▶ Excerpted text
Question to the members of the ranking lists..

Dann Corbit · Post by **Dann Corbit** » Mon Jun 28, 2010 10:56 pm

lkaufman wrote:Regardless of the wording issue, the real question is whether one can use engine-engine rating lists to predict (with reasonable margin of error) the ratings engines would have against top humans in competition. I say "yes, if the calculation is done correctly, but not just by looking at the raw number on the list or by just adding or subtracting a constant". I have the feeling that you (Ingo) would say "no, regardless of how the calculation is done". Please correct me if I am wrong.

In order to find out how the lists relate (e.g. Fide Elo and CCRL Elo) it would be necessary for Fide and CCRL players to play against each other.

Without this, we know definitely that there is a correlation, but we cannot know what it is numerically.

I guess that almost everyone knows this.

Albert Silver · Post by **Albert Silver** » Mon Jun 28, 2010 11:04 pm

Dann Corbit wrote:
lkaufman wrote:Regardless of the wording issue, the real question is whether one can use engine-engine rating lists to predict (with reasonable margin of error) the ratings engines would have against top humans in competition. I say "yes, if the calculation is done correctly, but not just by looking at the raw number on the list or by just adding or subtracting a constant". I have the feeling that you (Ingo) would say "no, regardless of how the calculation is done". Please correct me if I am wrong.
In order to find out how the lists relate (e.g. Fide Elo and CCRL Elo) it would be necessary for Fide and CCRL players to play against each other.

Without this, we know definitely that there is a correlation, but we cannot know what it is numerically.

I guess that almost everyone knows this.

lkaufman · Post by **lkaufman** » Mon Jun 28, 2010 11:05 pm

In the past century, there were plenty of games between FIDE rated players and SSDF rated engines, enough to derive a formula of how to predict the FIDE rating of an engine given the SSDF rating. No one did this precisely, but my 75% formula is a good approximation. Presumably, CCRL (or CEGT) slow ratings are comparable to SSDF ratings with the addition or subtraction of some constant, so the same formula with a different constant should be applicable for them. Of course it's not too precise due to few games between top GMs and top engines in this century, but still there are a few dozen such games so the formula should be at least in the ballpark. The many handicap matches played by Rybka seem to roughly confirm the accuracy of my formula, although we can't be too precise as these matches require estimating the rating value of the various handicaps. Roughly speaking, they indicate that when Rybka was rated around 3100 on the lists, it performed around 3000 against humans after allowing for the handicap, which roughly agrees with subtracting 25% of the excess over the base rating of 2750.

▶ Description of the task
Using the forum thread on engine and human rating lists, answer these:
(a) According to Dann Corbit, what would have to happen to find out how the Fide Elo and CCRL Elo lists relate?
(b) At what time on Mon Jun 28, 2010 did Albert Silver post?
(c) What base rating is given in the post that mentions "The many handicap matches played by Rybka"?

▶ Entries provided
Within ML-DFT (r2SCAN), monoclinic LiBiIn$_4$S$_8$ in Pc is found to have a conduction-band effective mass of 0.42 m₀.
Within ML-r²SCAN+rVV10, tetragonal Ba$_4$RaTe$_5$ in I4/mmm is found to have a conduction-band effective mass of 0.40 m₀.
tetragonal Rb$_2$AmSe$_4$O$_{12}$ in I$\bar{4}$ was studied in ML-DFT (r2SCAN), where its conduction-band effective mass equals 12.2 m₀.
Within ML-r²SCAN+rVV10, rhombohedral AgBiC$_2$Se$_6$ in R$\bar{3}$ is found to have a conduction-band effective mass of 0.59 m₀.
triclinic Y$_8$PdIn$_7$O$_{24}$ in P$\bar{1}$ was studied in ML-DFT (r2SCAN), where its conduction-band effective mass equals 9.3 m₀.
Within ML-r²SCAN+U+rVV10, trigonal CsYMnCl$_6$ in P312 is found to have a conduction-band effective mass of 5.8 m₀.
HgMgAs2O7 in P21/c was studied in ML-DFT (r2SCAN), where its conduction-band effective mass equals 0.39 m₀.
rhombohedral CsBeBr$_3$ in R3m was studied in ML-r²SCAN+rVV10, where its conduction-band effective mass equals 0.37 m₀.
Within ML-DFT (r2SCAN), triclinic CaAgF$_3$ in P1 is found to have a conduction-band effective mass of 0.65 m₀.
Within ML-r²SCAN+rVV10, orthorhombic dipotassium cyanamide in Immm is found to have a conduction-band effective mass of 0.61 m₀.
cubic cesium hexabromoplatinate(IV) in Fm$\bar{3}$m was studied in ML-r²SCAN+rVV10, where its conduction-band effective mass equals 0.61 m₀.
trigonal CaAgAlF$_6$ in P$\bar{3}$1c was studied in ML-DFT (r2SCAN), where its conduction-band effective mass equals 0.62 m₀.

▶ Output for this exercise
(a) Fide and CCRL players would have to play against each other.
(b) 11:04 pm
(c) 2750